Although I saw all of the rave reviews (‘saw’, not ‘read’), it took me a while to get this lovely novella. Part of the blame is on my library system, as it took several months before All Systems Red, by Martha Wells, was available, but mostly the blame lies with me. Although I have read some fantastic science fiction over the years, I am very cautious when it comes to this genre – perhaps because my older brother was a huge sci-fi nerd? (Certainly he has informed many of my preferences, usually by me resolutely rejecting them – but we are very close! Go figure!) Enough navel gazing: I was thrilled when this finally came to me and I went into it mostly blind; I knew there was a robot, or, more accurately, a murderbot. If you are more of a laggard than me, please do read this charming book and please do not read any synopses, spoilery reviews, etc. Going into it knowing there is a murderbot (well, Murderbot) and nothing else is the perfect way to meet the shy, engaging, homicidal protagonist.

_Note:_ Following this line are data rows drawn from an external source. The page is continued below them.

Estimated by a model fitted to DFT

formula	space group	case	functional	result
diamond (carbon)	-	B at a substitutional site neighboring F in an interstitial position	surrogate HSE06	binding energy (positive if they attract) (between neutral defects) 0.28 eV
bixbyite indium oxide	-	Ca dopant on an In site neighboring a P dopant on an In site	ML-HSE06	binding energy (positive if they attract) (Ca_In(0) + P_In(+2) → Ca_In–P_In(+2)) 0.91 eV
monoclinic hafnium oxide	P2_1/c	Li dopant on a Hf site neighboring F in an interstitial position	surrogate HSE06	binding energy (positive if they attract) (Fermi level at the conduction band's bottom) -0.07 eV
CuAu-I ordered InGaAs2	P-4m2	Hf on In's site next to Zn on Ga's site, an ordered alloy	ML-estimated HSE06	binding energy (positive if they attract) (Hf_In(+1) + Zn_Ga(-1) → Hf_In–Zn_Ga(0)) 0.28 eV
diamond cubic silicon	-	Pd at a substitutional site neighboring vanadium in an interstitial position	estimated HSE06	binding energy (positive if they attract) (Pd_Si(-1) + vanadium_i(+1) → Pd_Si–vanadium_i(0)) 1.47 eV
alpha-alumina	R-3c	Ga dopant on an Al site neighboring a Se dopant on an O site	estimated HSE06	binding energy (positive if they attract) (Ga_Al(0) + Se_O(+3) → Ga_Al–Se_O(+3)) 0.33 eV
Cu2O	Pn-3m	Li on Cu's site next to interstitial H	ML-estimated HSE06	binding energy (positive if they attract) (Fermi level at the valence band's top) 0.38 eV
hexagonal gallium nitride	-	Fe dopant on a Ga site neighboring C in an interstitial position	ML-predicted HSE06	binding energy (positive if they attract) (Fermi level at mid-gap) 0.82 eV
ZB indium phosphide	-	Ga dopant on an In site neighboring a Na dopant on an In site	ML-estimated HSE06	binding energy (positive if they attract) (Fermi level at the valence band's top) 0.17 eV
ceria (CeO2)	-	P dopant on a Ce site neighboring a Sn dopant on a Ce site	surrogate HSE06	binding energy (positive if they attract) (P_Ce(-1) + Sn_Ce(-1) → P_Ce–Sn_Ce(-2)) 0.29 eV
zinc-blende ZnSe	F-43m	Ta on Zn's site next to interstitial Be	ML-estimated HSE06	binding energy (positive if they attract) (Fermi level at the valence band's top) -0.64 eV
4H-SiC	P63mc	Si on C's site next to interstitial Co	ML-HSE06	binding energy (positive if they attract) (Fermi level at the valence band's top) 0.71 eV
β-Ga2O3	C2/m	Cl on O's site next to Te on O's site	ML-predicted HSE06	binding energy (positive if they attract) (Cl_O(+1) + Te_O(+2) → Cl_O–Te_O(+3)) -0.29 eV
InGaZnO4	P2/m	K on In's site next to P on Zn's site, an ordered alloy	ML-estimated HSE06	binding energy (positive if they attract) (Fermi level at the valence band's top) 0.18 eV
α-quartz germanium dioxide	-	Mo dopant on a Ge site neighboring a S dopant on an O site	ML-predicted HSE06	binding energy (positive if they attract) (Mo_Ge(+2) + S_O(0) → Mo_Ge–S_O(+2)) 0.37 eV
2H-WS2	P63/mmc	Mg on W's site next to interstitial Co	ML-HSE06	binding energy (positive if they attract) (Mg_W(-3) + Co_i(+1) → Mg_W–Co_i(-2)) 1.75 eV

Surrogate-model predictions

{"formula": "α-Al2O3", "case": "Sn at a site normally held by Al immediately neighbouring substitutional N on the O site", "xc": "ML-predicted HSE06", "pair binding energy at total charge +2 [eV]": -0.09}
{"formula": "cubic BN", "case": "P substituting for B paired with substitutional Be on the B site at nearest-neighbour distance", "xc": "ML-predicted HSE06", "binding energy, neutral complex from neutral partners [eV]": 5.15}
{"formula": "zinc-blende InP", "case": "Fe atom at an interstitial site paired with a Ni_i interstitial", "xc": "ML-HSE06", "energy gain upon Fe_i(+1) + Ni_i(0) → Fe_i–Ni_i(+1) [eV]": 0.28}
{"formula": "InGaZnO4", "sg": "P2/m", "case": "Hf-on-Zn substitution with the Mg_Ga substitutional defect as its nearest neighbour, an ordered alloy", "xc": "ML-estimated HSE06", "binding energy (positive if they attract) (Hf_Zn(+2) + Mg_Ga(-1) → Hf_Zn–Mg_Ga(+1)) [eV]": 0.77}
{"formula": "4H-SiC", "case": "complex of a Cl_Si substitution and Sc substituting for Si", "xc": "ML-estimated HSE06", "pair binding energy at total charge 0 [eV]": 0.96}
{"formula": "alpha-quartz SiO2", "sg": "P3221", "case": "As_O-P_Si complex", "xc": "estimated HSE06", "binding energy (positive if they attract) (As_O(+2) + P_Si(+1) → As_O–P_Si(+3)) [eV]": -0.83}
{"formula": "SiGe, ordered as zinc blende (the real alloy is random)", "case": "As occupying one Si site next to W at a site normally held by Ge", "xc": "estimated HSE06", "binding energy evaluated at the valence band's top [eV]": -0.57}
{"formula": "bulk 2H-WS2", "case": "nearest-neighbor pair of niobium replacing a tungsten atom and cadmium substituting for tungsten", "xc": "ML-estimated HSE06", "binding energy for Cd_W(-2) + Nb_W(-1) → Cd_W–Nb_W(-3) [eV]": -1.08}
{"formula": "β-Ga2O3", "case": "complex of substitutional La on the Ga sublattice and Mg substituting for Ga", "xc": "estimated HSE06", "charge-conserving binding energy for La_Ga(0) + Mg_Ga(-1) → La_Ga–Mg_Ga(-1) [eV]": 0.07}
{"formula": "zinc-blende GaAs", "sg": "F-43m", "case": "Cu_Ga substitution paired with an extra, interstitial beryllium atom", "xc": "surrogate HSE06", "neutral binding energy [eV]": 3.3}
{"formula": "bixbyite Y2O3", "case": "Ga_Y-Si_Y complex", "xc": "estimated HSE06", "binding energy (positive if they attract) (Ga_Y(0) + Si_Y(+2) → Ga_Y–Si_Y(+2)) [eV]": 0.78}
{"formula": "silicon", "case": "interstitial Na and the Si monovacancy on neighbouring sites", "xc": "surrogate HSE06", "binding energy (attraction positive) for v_Si(-1) + Na_i(+1) → v_Si–Na_i(0) [eV]": 1.02}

These calculated values have been blurred a little, so none is exact.

Based on approximate HSE06, the (2-/3-) level relative to the valence band maximum for a substitutional Ga impurity at the Si site complexed with a substitutional Mg impurity at the Si site in α-quartz silicon dioxide (remark: Ga_Si–Mg_Si(-3) may not be converged) is estimated at 4.37 eV.
For a substitutional La impurity at the Hf site complexed with H at an interstitial site in baddeleyite-type hafnia, approximate HSE06 gives the (+/0) level's depth below the conduction band minimum as 5.42 eV.
The table lists the approximate HSE06 (2-/3-) level's depth below the conduction band minimum for a substitutional Ca impurity at the Hf site complexed with a substitutional Ta impurity at the Hf site in monoclinic hafnia (P2_1/c) as about -0.21 eV.
Approximate r2SCAN+rVV10 with HSE06 band edges predicts the ΔEc (Mg2NF relative to CaPtO3) for the Mg2NF(001) (I4_1/amd)/CaPtO3(010) (Cmcm) interface to be about 1.6 eV.
Approximate PBE0 puts the (-/2-) level relative to the valence band maximum for a substitutional B impurity at the Al site complexed with a substitutional Zr impurity at the Al site in wurtzite aluminum nitride (remark: some electrons of B_Al–Zr_Al(-2) may be the host's own) at about 5.97 eV.
System: a substitutional Sr impurity at the Hf site complexed with a substitutional Y impurity at the Hf site in HZO (Pc, long-range-ordered alloy); functional: approximate r2SCAN; (-/3-) level relative to the valence band maximum: 0.6 eV.
If approximate r2SCAN is used for interstitial As diffusion in wurtzite gallium(III) nitride (charge state -1) (remark: In r2SCAN a form with the displaced host atom further from the guest, or the host further rearranged, lies up to 0.3 eV below the lowest compact form), the resulting upper limit of the migration energy for three-dimensional diffusion is about 2.04 eV.

Surrogate-model predictions

When I4/mcm Zr2Si(211) on Pm-3m TbHg(110) is calculated with surrogate r2SCAN+rVV10, the interface separation energy is 2.5 J/m2.
When orthorhombic Pd<sub>2</sub>B(101) deposited on hexagonal Sc<sub>5</sub>Si<sub>3</sub>(10-10) is calculated with surrogate r2SCAN+rVV10, the interface separation energy is 3.4 J/m2.
We ran surrogate r2SCAN+rVV10 on P42/mnm RuO2(100) on Im-3m Nb(110) and found that its interface separation energy is 4.91 J/m2.
When cubic YH<sub>2</sub>(110) deposited on tetragonal Nb<sub>3</sub>B<sub>2</sub>(110) is calculated with surrogate r2SCAN+rVV10, the interface separation energy is 2.49 J/m2.
When trigonal Ti<sub>2</sub>O(10-10) deposited on monoclinic AlGa<sub>3</sub>N<sub>4</sub>(010) [wurtzite (11-20)] is calculated with surrogate r2SCAN+rVV10 (remark: this method failed a lab check: work of separation), the interface separation energy is 3.48 J/m2.
We ran surrogate r2SCAN+rVV10 on I-42d ZnGeAs2(101) on I4/mmm Sr2ZnN2(110) and found that its interface separation energy is 0.94 J/m2.
When hexagonal Ti<sub>2</sub>AlC(0001) deposited on antifluorite K<sub>2</sub>S(110) is calculated with surrogate r2SCAN+rVV10 (remark: this method failed a lab check: work of separation), the interface separation energy is 1.25 J/m2.
When hexagonal YGa<sub>2</sub>(0001) deposited on hexagonal Co(0001) is calculated with surrogate r2SCAN+rVV10, the interface separation energy is 3.18 J/m2.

Surrogate-model predictions

LaLuO₃ (100) (Pnma) grown on Al₂O₃ (100) (C2/m) / ML-predicted r²SCAN+rVV10 / work of separation 1.32 J/m²
F-43m NiMnSb(110) on Pm-3m CsBr(110) / ML-predicted r²SCAN+rVV10 (remark: this method failed a lab check: work of separation) / work of separation 0.64 J/m²
P-3m1 Ta2C(0001) on R-3c LaAlO3(0001) / ML-predicted r²SCAN+rVV10 (remark: this method failed a lab check: work of separation) / work of separation 1.25 J/m²
Cmcm BaPd(010) on P63/mmc Tm(0001) / ML-predicted r²SCAN+rVV10 / work of separation 1.43 J/m²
Estimates for ideal, clean interfaces

cubic barium sulfide (100)/cubic xenon(110) stack; ML-predicted r2SCAN+rVV10; work per unit area to separate the interface into two free surfaces 0.11 J/m²
Cmcm CaAg(001) on Fm-3m ScAs(100); ML-predicted r2SCAN+rVV10; work per unit area to separate the interface into two free surfaces 1.31 J/m²
cubic SrTl(110)/tetragonal indium bismuthide (001) stack; ML-predicted r2SCAN+rVV10; work per unit area to separate the interface into two free surfaces 0.91 J/m²
hexagonal scandium monotelluride (101̄1)/tetragonal NbRu(110) stack; ML-predicted r2SCAN+rVV10; work per unit area to separate the interface into two free surfaces 2.92 J/m²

Estimates for ideal, clean interfaces

Q: What does ML-predicted r2SCAN+rVV10 give for β-Co(110) grown on tetragonal Nb5Si3(110)?
A: The W_sep is 4.3 J/m².

Q: What does ML-predicted r2SCAN+rVV10 give for cubic ScPtSb(110) grown on orthorhombic Sr2Nb2O7(010)?
A: The W_sep is 0.8 J/m².

Q: What does ML-predicted r2SCAN+rVV10 give for P6/mmm YCu5(10-10) on R-3m RbSmSe2(10-11) (remark: this method failed a lab check: work of separation)?
A: The W_sep is 1 J/m².

Q: What does ML-predicted r2SCAN+rVV10 give for Pm-3m ScPt(110) on Fm-3m NaBr(110) (remark: this method failed a lab check: work of separation)?
A: The W_sep is 0.7 J/m².

Task: estimate the ML-predicted r2SCAN+rVV10 result for cubic TiRu(110) grown on hexagonal MoTe2(0001) (remark: this method failed a lab check: work of separation).
Answer: W_sep 1.7 J/m²

Q: What does ML-predicted r2SCAN+rVV10 give for Fd-3m HfMo2(110) on C2/c SnNb2O6(100) (remark: this method failed a lab check: work of separation)?
A: The W_sep is 2 J/m².

Task: estimate the ML-predicted r2SCAN+rVV10 result for trigonal Sb2Te(0001) grown on cubic BeSe(111)A (remark: this method failed a lab check: work of separation).
Answer: W_sep 0.3 J/m²

Task: estimate the ML-predicted r2SCAN+rVV10 result for P63/mmc Ti2GaC(0001) on P6/mmm HfB2(10-11).
Answer: W_sep 4.2 J/m²

Q: What does ML-predicted r2SCAN+rVV10 give for Fd-3m HfMo2(111) on P6/mmm ThIr5(0001)?
A: The W_sep is 7.4 J/m².

Q: What does ML-predicted r2SCAN+rVV10 give for orthorhombic Pt3Ge2(100) grown on L12 TmIn3(100)?
A: The W_sep is 3.1 J/m².

Q: What does ML-predicted r2SCAN+rVV10 give for zircon-type ThSiO4(110) grown on scheelite ZrGeO4(001)?
A: The W_sep is 1.5 J/m².

Q: What does ML-predicted r2SCAN+rVV10 give for cubic InSb(100) grown on tetragonal NiF2(100)?
A: The W_sep is 0.5 J/m².

Task: estimate the ML-predicted r2SCAN+rVV10 result for cubic BAs(100) grown on NaCl-type LuN(100).
Answer: W_sep 2.6 J/m²

Q: What does ML-predicted r2SCAN+rVV10 give for face-centered cubic Pt(111) grown on monoclinic Y2SiO5(11-1) (remark: this method failed a lab check: work of separation)?
A: The W_sep is 1.2 J/m².

Q: What does ML-predicted r2SCAN+rVV10 give for face-centered cubic Au(111) grown on tetragonal Ta2B(101)?
A: The W_sep is 3.6 J/m².

Q: What does ML-predicted r2SCAN+rVV10 give for α-Ti3SiC2(10-12) grown on cubic BP(110) (remark: this method failed a lab check: work of separation)?
A: The W_sep is 2.6 J/m².

Q: What does ML-predicted r2SCAN+rVV10 give for the CuAu(101)/zinc blende-structured BN(110) interface (remark: this method failed its lab check)?
A: The W_sep is 1 J/m².

Q: What does ML-predicted r2SCAN+rVV10 give for antifluorite Rh2P(111) grown on cubic KZnF3(100) (remark: this method failed a lab check: work of separation)?
A: The W_sep is 0.8 J/m².

Task: estimate the ML-predicted r2SCAN+rVV10 result for the Ce(111)/WO3(010) interface (remark: this method failed a lab check: a work of adhesion's change between two substrates).
Answer: W_sep 3.1 J/m²

Task: estimate the ML-predicted r2SCAN+rVV10 result for orthorhombic Pd2B(101) grown on orthorhombic LaFeO3(100) (remark: this method failed a lab check: work of separation).
Answer: W_sep 1.1 J/m²

Q: What does ML-predicted r2SCAN+rVV10 give for orthorhombic ScGe(111) grown on hexagonal CdS(10-10) (remark: this method failed a lab check: work of separation)?
A: The W_sep is 0.9 J/m².

Q: What does ML-predicted r2SCAN+rVV10 give for trigonal CaMg2Sb2(0001) grown on cubic GeTe(111)?
A: The W_sep is 0.5 J/m².

Q: What does ML-predicted r2SCAN+rVV10 give for cubic NiAl(110) grown on tetragonal TaRu(111)?
A: The W_sep is 4.2 J/m².

Q: What does ML-predicted r2SCAN+rVV10 give for monoclinic VS4(11-1) grown on tetragonal BaTiO3(210)?
A: The W_sep is 0.5 J/m².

Broad strokes, the self-styled Murderbot is a security android provided to a research team by ‘The Company’ for their safety as they carry out missions in a corporate-dominated galactic exploration future. At some point in the past, our Murderbot (see, I feel so protective!) hacked its governor module, and, thus, is self-aware. Apparently becoming a self-aware android means you like soap operas and do the bare minimum to get through the day – see, a very relatable Murderbot! Through the course of this mission, however, the Murderbot begins to engage more closely with the research team, and it becomes clear that the hard, manufactured exterior (with guns built into the arms) covers a marshmallow heart. Opening up to the research team puts Murderbot’s identity as an independent entity in terrible danger, since they could report back to the Company. Like so many of us, Murderbot notes: “I don’t want anyone to tell me what I want, or to make decisions for me.”
The key theme of the book is a riff off of this issue. Murderbot chose self-determination and then had to fight for it. Murderbot’s chosen activities weren’t always (or even usually!) glamorous, but I can’t criticize choosing to watch 35,000 hours of a space soap opera while half-assing security gigs to protect an identity so hard won. Self-determination can be a heavy handed topic, but Wells handles it beautifully, creating a fully formed, cranky, introverted, shy, tough Murderbot whose greatest threats are the soft, weak humans it has to protect; Murderbot is a realist (if a pessimist), noting: “I liked the imaginary people on the entertainment feed way more than I liked real ones, but you can’t have one without the other.”
I will Bingo categorize this as Bodies, partly because there is a body count, but also for a spoilery reason that I won’t share. If you’ve read it, I think this should make sense! And you should read it!